I got into an Uber recently, and the driver had an air freshener hanging from the rear-view window. It was shaped like a tree but labelled “black ice.” I’d seen these before in my Uber adventures and couldn’t detect the smell but wondered:
What is black ice supposed to smell like? Danger?
This prompted the obvious question: why would an Uber driver want the car to smell like danger? I had been mildly wondering this for some time without really thinking about it. But this time, the fellow had two of them dangling there, and now, I could really smell it. Really really smell it. It smells like men’s cologne.
Two of these in a confined space smells exactly like you are in a barbershop having aftershave slapped directly on your face for the entire length of the Uber drive, which in this case was about twenty minutes.
I emerged from the car gasping for breath.
The driver clearly didn’t speak a word of English, but even if he had, I wouldn’t have complained. I figure: it’s your car, scent it how you want. Maybe he ate very farty food and the smell of cologne was the only thing that neutralized it. It’s funny, because I recently complained at a restaurant when something that was clearly advertised as a meal turned out to be a tiny appetizer. Boy, was I cheesed off! But my Karen-ing tendencies do not apparently extend to complaining about olfactory torture.
I just shrugged about the black ice and walked away, thinking it was funny.

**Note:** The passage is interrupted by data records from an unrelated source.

Relaxed structures: BiI3

Sheets with different numbers of (0001) layers were taken from layered BiI3, stacked as in the bulk. Each sheet stands free in vacuum, and its atoms and in-plane lattice relaxed.

A sheet of BiI3 (R-3), 1 layer, relaxed in r2SCAN+D3(BJ) (VASP):
8
Lattice="7.6082 0 0 -3.8041 6.5889 0 0 0 16.6176" pbc="T T F"
I 5.013 0 6.496
I 1.298 2.247 6.496
I -2.507 4.342 6.496
Bi 3.804 2.196 8.309
Bi 0 4.393 8.309
I 2.595 0 10.122
I -1.298 2.247 10.122
I 2.507 4.342 10.122

A sheet of BiI3 (R-3), 2 layers, relaxed in r2SCAN+D3(BJ) (VASP):
16
Lattice="7.5925 0 0 -3.7962 6.5753 0 0 0 23.4968" pbc="T T F"
I 5.007 0.006 6.422
I 1.298 2.236 6.422
I 5.084 4.334 6.422
Bi 3.796 2.192 8.236
Bi 0 4.384 8.236
I -1.277 2.227 10.042
I 2.506 4.356 10.042
I -1.229 6.568 10.042
I 5.086 0.028 13.455
I 1.277 2.156 13.455
I 5.025 4.391 13.455
Bi 0 0 15.261
Bi 3.796 2.192 15.261
I 2.509 0.05 17.075
I 6.295 2.148 17.075
I 2.585 4.378 17.075
Relaxed structures: Fddd TiSi2(010) on Fm-3m Ni(111)

1 cell of TiSi2(010) on 4 of Ni(111), with [10-1] along [10-1]; the film is strained by +2.7% and −0.1% in the plane and +0.0% along its normal. The learned potential PET-MAD placed the film on the substrate, for up to three pairs of terminations. DFT then relaxed up to 6 Å on each side of the interface, with the rest of the substrate held and the rest of the film rigid, and the same atoms of each slab alone.

The interface (24 Ni, 12 Si and 6 Ti atoms), relaxed in r2SCAN+rVV10:
42
Lattice="4.9059 0 0 -2.4529 4.2486 0 0 0 36" pbc="T T F"
Ni 1.226 0.708 6.569
Ni 3.679 0.708 6.569
Ni 0 2.832 6.569
Ni 2.453 2.832 6.569
Ni 0 1.416 8.572
Ni 2.453 1.416 8.572
Ni -1.227 3.541 8.572
Ni 1.226 3.541 8.572
Ni 0 0 10.575
Ni 2.453 0 10.575
Ni -1.227 2.124 10.575
Ni 1.226 2.124 10.575
Ni 1.222 0.711 12.568
Ni 3.683 0.708 12.597
Ni 0.002 2.829 12.598
Ni 2.446 2.836 12.567
Ni 2.444 1.426 14.537
Ni -1.246 3.547 14.544
Ni 0.026 1.396 14.632
Ni 1.241 3.532 14.623
Ni -1.226 2.174 16.487
Ni -0.063 4.247 16.485
Ni 1.195 2.161 16.773
Ni 4.847 0.016 16.854
Si 2.787 1.224 18.248
Ti -0.585 3.182 18.744
Si 1.857 3.389 19.184
Si 0.702 1.139 20
Ti 3.15 1.123 20.741
Si -0.541 3.25 21.478
Si 1.918 3.255 22.05
Ti 0.698 1.128 22.739
Si 3.152 1.136 23.494
Si -0.529 3.258 24.13
Ti 1.923 3.26 24.839
Si 0.7 1.135 25.525
Si 3.162 1.124 26.107
Ti -0.538 3.256 26.863
Si 1.93 3.263 27.683
Si 0.713 1.057 28.037
Ti 3.184 1.159 28.836
Si 0.188 2.925 29.436

The strained slab of Fddd TiSi2(010) alone (12 Si and 6 Ti atoms), relaxed in r2SCAN+rVV10:
18
Lattice="4.9059 0 0 -2.4529 4.2486 0 0 0 25.6" pbc="T T F"
Si 3.601 0.996 7.156
Ti -0.45 3.305 7.741
Si 1.997 3.165 8.34
Si 0.683 1.137 8.863
Ti 3.152 1.125 9.774
Si -0.496 3.235 10.458
Si 1.947 3.242 11.024
Ti 0.718 1.116 11.687
Si 3.172 1.119 12.483
Si -0.508 3.241 13.119
Ti 1.944 3.243 13.829
Si 0.72 1.118 14.515
Si 3.183 1.107 15.097
Ti -0.517 3.239 15.852
Si 1.951 3.246 16.673
Si 0.734 1.04 17.026
Ti 3.204 1.142 17.826
Si 0.208 2.908 18.426
Relaxed structures: BeZnSe2

In BeZnSe2, every Zn atom was replaced by Mg or Cd. Each began in the structure of BeZnSe2, and the atoms and the lattice relaxed within its symmetry.

BeZnSe2 (P-4m2), relaxed in r2SCAN+D4:
{"group": "P-4m2", "cell": {"a": 3.798, "c": 5.449}, "sites": [["Be", "1c", 0.5, 0.5, 0.5], ["Se", "2g", 0, 0.5, 0.2752], ["Zn", "1a", 0, 0, 0]]}

BeMgSe2 (P-4m2), relaxed in r2SCAN+D4:
{"group": "P-4m2", "cell": {"a": 3.857, "c": 5.717}, "sites": [["Be", "1c", 0.5, 0.5, 0.5], ["Mg", "1a", 0, 0, 0], ["Se", "2g", 0, 0.5, 0.2864]]}

BeCdSe2 (P-4m2), relaxed in r2SCAN+D4:
{"group": "P-4m2", "cell": {"a": 3.896, "c": 5.858}, "sites": [["Be", "1c", 0.5, 0.5, 0.5], ["Cd", "1a", 0, 0, 0], ["Se", "2g", 0, 0.5, 0.2976]]}

BeCdSe2 (P-4m2), held on the lattice of BeZnSe2, relaxed in r2SCAN:
{"group": "P-4m2", "cell": {"a": 3.812, "c": 5.468}, "sites": [["Be", "1c", 0.5, 0.5, 0.5], ["Cd", "1a", 0, 0, 0], ["Se", "2g", 0, 0.5, 0.3017]]}

BeCdSe2 (P-4m2), held on the lattice of BeZnSe2, relaxed in PBEsol:
{"group": "P-4m2", "cell": {"a": 3.79, "c": 5.432}, "sites": [["Be", "1c", 0.5, 0.5, 0.5], ["Cd", "1a", 0, 0, 0], ["Se", "2g", 0, 0.5, 0.3022]]}

BeCdSe2 (P-4m2), held on the lattice of BeZnSe2, relaxed in r2SCAN+D4:
{"group": "P-4m2", "cell": {"a": 3.798, "c": 5.449}, "sites": [["Be", "1c", 0.5, 0.5, 0.5], ["Cd", "1a", 0, 0, 0], ["Se", "2g", 0, 0.5, 0.3019]]}

Relaxed structures: Ti3TaC2

In Ti3TaC2, one C atom in 8 (next to 6 Ti) was replaced by B or Ge. All runs used one cell of 24 atoms, in which the atoms and the lattice relaxed.

Ti3TaC2 (R-3m), relaxed in r2SCAN:
{"group": "R-3m", "cell": {"a": 6.191, "c": 14.498}, "sites": [["C", "3a", 0, 0, 0], ["C", "9e", 0, 0.5, 0], ["Ta", "6c", 0, 0, 0.2544], ["Ti", "18h", 0.0046, 0.5023, 0.7462]]}

Ti3TaC2 (R-3m), relaxed in HSE06:
{"group": "R-3m", "cell": {"a": 6.168, "c": 14.452}, "sites": [["C", "3a", 0, 0, 0], ["C", "9e", 0, 0.5, 0], ["Ta", "6c", 0, 0, 0.2542], ["Ti", "18h", 0.0039, 0.502, 0.7452]]}

B substituting for C (next to 6 Ti) in Ti3TaC2 (R-3m), 1 in 8, relaxed in r2SCAN:
{"group": "R-3m", "cell": {"a": 6.217, "c": 28.94}, "sites": [["B", "3a", 0, 0, 0], ["C", "3b", 0, 0, 0.5], ["C", "9d", 0, 0.5, 0.5], ["C", "9e", 0, 0.5, 0], ["Ta", "6c", 0, 0, 0.1266], ["Ta", "6c", 0, 0, 0.3729], ["Ti", "18h", 0.0034, 0.5017, 0.3738], ["Ti", "18h", 0.0039, 0.502, 0.1272]]}

B substituting for C (next to 6 Ti) in Ti3TaC2 (R-3m), 1 in 8, relaxed in PBEsol:
{"group": "R-3m", "cell": {"a": 6.169, "c": 28.689}, "sites": [["B", "3a", 0, 0, 0], ["C", "3b", 0, 0, 0.5], ["C", "9d", 0, 0.5, 0.5], ["C", "9e", 0, 0.5, 0], ["Ta", "6c", 0, 0, 0.1259], ["Ta", "6c", 0, 0, 0.3735], ["Ti", "18h", 0.003, 0.5015, 0.1271], ["Ti", "18h", 0.0046, 0.5023, 0.374]]}

B substituting for C (next to 6 Ti) in Ti3TaC2 (R-3m), 1 in 8, relaxed in HSE06:
{"group": "R-3m", "cell": {"a": 6.195, "c": 28.835}, "sites": [["B", "3a", 0, 0, 0], ["C", "3b", 0, 0, 0.5], ["C", "9d", 0, 0.5, 0.5], ["C", "9e", 0, 0.5, 0], ["Ta", "6c", 0, 0, 0.1263], ["Ta", "6c", 0, 0, 0.3731], ["Ti", "18h", 0.003, 0.5015, 0.1278], ["Ti", "18h", 0.0044, 0.5022, 0.3733]]}

Ge substituting for C (next to 6 Ti) in Ti3TaC2 (R-3m), 1 in 8, relaxed in r2SCAN:
{"group": "R-3m", "cell": {"a": 6.303, "c": 29.096}, "sites": [["C", "3b", 0, 0, 0.5], ["C", "9d", 0, 0.5, 0.5], ["C", "9e", 0, 0.5, 0], ["Ge", "3a", 0, 0, 0], ["Ta", "6c", 0, 0, 0.1268], ["Ta", "6c", 0, 0, 0.3736], ["Ti", "18h", 0.0045, 0.5022, 0.1283], ["Ti", "18h", 0.0352, 0.5176, 0.3764]]}

Ge substituting for C (next to 6 Ti) in Ti3TaC2 (R-3m), 1 in 8, relaxed in PBEsol:
{"group": "R-3m", "cell": {"a": 6.257, "c": 28.811}, "sites": [["C", "3b", 0, 0, 0.5], ["C", "9d", 0, 0.5, 0.5], ["C", "9e", 0, 0.5, 0], ["Ge", "3a", 0, 0, 0], ["Ta", "6c", 0, 0, 0.1261], ["Ta", "6c", 0, 0, 0.3739], ["Ti", "18h", 0.0038, 0.5019, 0.1282], ["Ti", "18h", 0.0351, 0.5176, 0.3767]]}

Ge substituting for C (next to 6 Ti) in Ti3TaC2 (R-3m), 1 in 8, relaxed in HSE06:
{"group": "R-3m", "cell": {"a": 6.281, "c": 28.985}, "sites": [["C", "3b", 0, 0, 0.5], ["C", "9d", 0, 0.5, 0.5], ["C", "9e", 0, 0.5, 0], ["Ge", "3a", 0, 0, 0], ["Ta", "6c", 0, 0, 0.1264], ["Ta", "6c", 0, 0, 0.3742], ["Ti", "18h", 0.0035, 0.5017, 0.1288], ["Ti", "18h", 0.0368, 0.5184, 0.3759]]}

Relaxed structures: P63mc CdSe(10-10) on P-3m1 SrMg2Bi2(0001)

2 cells of CdSe(10-10) on 3 of SrMg2Bi2(0001), with [1-213] along [1-100]; the film is strained by +2.1% and −4.0% in the plane and +1.3% along its normal. The learned potential PET-MAD placed the film on the substrate, for up to three pairs of terminations. DFT then relaxed up to 6 Å on each side of the interface, with the rest of the substrate held and the rest of the film rigid, and the same atoms of each slab alone.

The interface (18 Bi, 24 Cd, 18 Mg, 24 Se and 9 Sr atoms), relaxed in r2SCAN+rVV10:
93
Lattice="0 8.3066 0 -7.1937 -4.1533 0 0 0 57.6" pbc="T T F"
Mg -4.798 -2.765 6.686
Mg -2.4 1.388 6.686
Mg -0.003 5.541 6.686
Bi -2.398 -1.383 7.257
Bi -4.796 2.771 7.257
Bi 0 2.771 7.257
Sr -7.19 -4.151 9.386
Sr -4.792 0.002 9.386
Sr -2.394 4.156 9.386
Bi -4.796 -2.769 11.416
Bi -2.398 1.384 11.416
Bi 0 5.538 11.416
Mg -2.398 -1.384 12.376
Mg -4.796 2.769 12.376
Mg 0 2.769 12.376
Mg -4.796 -2.769 14.366
Mg -2.398 1.384 14.366
Mg 0 5.538 14.366
Bi -2.398 -1.384 15.327
Bi -4.796 2.769 15.327
Bi 0 2.769 15.327
Sr -4.796 0 17.341
Sr 0 0 17.341
Sr -2.398 4.153 17.341
Bi -4.796 -2.769 19.355
Bi -2.398 1.384 19.355
Bi 0 5.538 19.355
Mg -2.398 -1.384 20.315
Mg -4.796 2.769 20.315
Mg 0 2.769 20.315
Mg -4.796 -2.769 22.305
Mg -2.398 1.384 22.305
Mg 0 5.538 22.305
Bi -2.398 -1.384 23.266
Bi -4.796 2.769 23.266
Bi 0 2.769 23.266
Sr -0.038 0.004 25.232
Sr -4.783 -0.006 25.3
Sr -2.393 4.154 25.294
Bi -4.905 -2.793 27.115
Bi -7.148 1.497 27.387
Bi -2.349 1.269 27.496
Mg -4.661 2.877 28.044
Mg -7.146 -1.338 28.251
Mg -2.603 6.637 28.274
Cd -6.51 1.836 30.32
Cd -2.143 0.696 30.411
Se -0.126 3.523 30.713
Se -3.158 6.428 30.768
Se -4.014 2.055 31.629
Se -7.163 4.013 31.675
Cd -5.527 -2.197 31.806
Cd -2.425 4.149 31.852
Cd -4.072 1.084 34.146
Se -5.377 -1.22 34.245
Se -1.789 5.004 34.248
Cd -0.476 7.314 34.151
Se -1.823 0.82 35.525
Se -5.42 2.896 35.525
Cd -0.493 3.117 35.491
Cd -4.09 5.194 35.491
Cd -2.293 0.005 37.999
Cd -5.89 2.081 37.999
Se -0.022 3.933 37.965
Se -3.619 6.01 37.965
Cd -5.888 -2.074 39.289
Se -3.621 1.858 39.323
Cd -2.291 4.156 39.289
Se -0.024 8.088 39.323
Se -5.417 -1.258 41.763
Cd -4.092 1.043 41.797
Se -1.82 4.972 41.763
Cd -0.495 7.273 41.797
Se -1.823 0.82 43.12
Se -5.42 2.896 43.12
Cd -0.493 3.117 43.087
Cd -4.09 5.194 43.087
Cd -2.293 0.005 45.595
Cd -5.89 2.081 45.595
Se -0.022 3.933 45.561
Se -3.619 6.01 45.561
Cd -5.91 -2.113 46.829
Cd -2.313 4.117 46.829
Se -3.642 1.823 46.95
Se -0.045 8.053 46.95
Se -5.455 -1.319 49.324
Se -1.858 4.911 49.324
Cd -4.094 1.042 49.477
Cd -0.497 7.272 49.477
Cd -0.763 2.652 50.017
Cd -4.359 4.729 50.017
Se -1.946 0.61 50.901
Se -5.543 2.687 50.901

The strained slab of P63mc CdSe(10-10) alone (24 Cd and 24 Se atoms), relaxed in r2SCAN+rVV10:
48
Lattice="0 8.3066 0 -7.1937 -4.1533 0 0 0 34.56" pbc="T T F"
Se -0.142 3.728 6.924
Se -3.739 5.805 6.924
Cd -2.558 -0.462 7.807
Cd -6.155 1.615 7.807
Cd -5.891 -2.075 8.342
Cd -2.294 4.155 8.342
Se -3.656 1.792 8.498
Se -0.059 8.022 8.498
Se -5.438 -1.3 10.874
Se -1.841 4.93 10.874
Cd -4.113 0.997 10.992
Cd -0.516 7.227 10.992
Cd -0.491 3.113 12.226
Cd -4.088 5.19 12.226
Se -1.821 0.815 12.26
Se -5.418 2.892 12.26
Cd -2.292 0 14.735
Cd -5.888 2.077 14.735
Se -0.02 3.929 14.701
Se -3.617 6.005 14.701
Cd -5.886 -2.079 16.024
Cd -2.289 4.151 16.024
Se -3.619 1.853 16.058
Se -0.022 8.083 16.058
Se -5.415 -1.263 18.498
Cd -4.09 1.038 18.533
Se -1.819 4.967 18.498
Cd -0.493 7.268 18.533
Cd -0.491 3.113 19.822
Cd -4.088 5.19 19.822
Se -1.821 0.815 19.856
Se -5.418 2.892 19.856
Cd -2.292 0 22.33
Cd -5.888 2.077 22.33
Se -0.02 3.929 22.296
Se -3.617 6.005 22.296
Cd -5.908 -2.118 23.564
Cd -2.311 4.112 23.564
Se -3.64 1.819 23.686
Se -0.043 8.048 23.686
Se -5.453 -1.324 26.06
Se -1.856 4.906 26.06
Cd -4.093 1.038 26.213
Cd -0.496 7.268 26.213
Cd -0.761 2.647 26.753
Cd -4.358 4.724 26.753
Se -1.944 0.605 27.636
Se -5.541 2.682 27.636

Relaxed structures: P42/mnm RuO2(100) on P42/mnm ZnF2(100)

1 cell of RuO2(100) on 1 of ZnF2(100), with [001] along [001]; the film is strained by +4.8% and +0.7% in the plane and −5.1% along its normal. The learned potential PET-MAD placed the film on the substrate, for up to three pairs of terminations. DFT then relaxed up to 6 Å on each side of the interface, with the rest of the substrate held and the rest of the film rigid, and the same atoms of each slab alone.

The interface (16 F, 12 O, 6 Ru and 8 Zn atoms), relaxed in r2SCAN+rVV10:
42
Lattice="3.132 0 0 0 4.683 0 0 0 44.8" pbc="T T F"
F 3.129 1.725 6.752
Zn 1.564 2.306 7.726
F 3.131 3.37 8.602
F 1.568 0.973 9.216
Zn 0.001 0.006 10.101
F 1.568 3.748 11.004
F 0 1.41 11.539
Zn 1.566 2.341 12.445
F 0 3.265 13.369
F 1.566 0.924 13.863
Zn 0 0 14.787
F 1.566 3.76 15.71
F 0 1.418 16.205
Zn 1.566 2.341 17.128
F 0 3.265 18.052
F 1.566 0.924 18.546
Zn 0 0 19.47
F 1.566 3.783 20.415
F 0 1.45 20.854
Zn 1.566 2.336 21.802
F 0 3.21 22.776
F 1.566 0.831 23.131
Zn 0 0.005 24.123
F 1.566 3.666 25.072
O 0 1.39 25.507
Ru 1.566 2.115 26.444
O 0 3.017 27.276
O 1.566 0.681 27.648
Ru 0 4.508 28.524
O 1.566 3.663 29.419
O 0 1.323 29.765
Ru 1.566 2.163 30.657
O 3.132 2.998 31.556
O 1.567 0.651 31.86
Ru 0.001 4.522 32.772
O 1.568 3.684 33.663
O 0.003 1.343 34.012
Ru 1.569 2.186 34.902
O 0.003 3.014 35.816
O 1.567 0.729 36.189
Ru 0.001 4.44 37.044
O 1.565 3.922 37.994

The strained slab of P42/mnm RuO2(100) alone (12 O and 6 Ru atoms), relaxed in r2SCAN+rVV10:
18
Lattice="3.132 0 0 0 4.683 0 0 0 25.6" pbc="T T F"
O 3.131 1.583 6.523
Ru 1.566 2.089 7.48
O 0 3.082 8.321
O 1.566 0.669 8.72
Ru 3.132 4.512 9.617
O 1.565 3.653 10.502
O 0 1.312 10.856
Ru 1.566 2.156 11.75
O 3.131 2.993 12.646
O 1.567 0.646 12.951
Ru 0.001 4.517 13.862
O 1.567 3.679 14.754
O 0.003 1.338 15.103
Ru 1.569 2.18 15.992
O 0.002 3.009 16.907
O 1.567 0.724 17.28
Ru 0.001 4.434 18.135
O 1.565 3.916 19.085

The difference between the two offenses, I guess, was that I believed the restaurant had deliberately mislead the consumer, whereas the Uber driver simply had different taste than me, which I consider everyone’s right. Interestingly, in discussions with friends, I found some of them found the black ice incident outrageous but would not have reacted to the restaurant thing. A psychologist could probably write a thesis on what this means about the deep inner mind of humanity, but I’ll just warn you: steer clear of black ice! and leave it at that.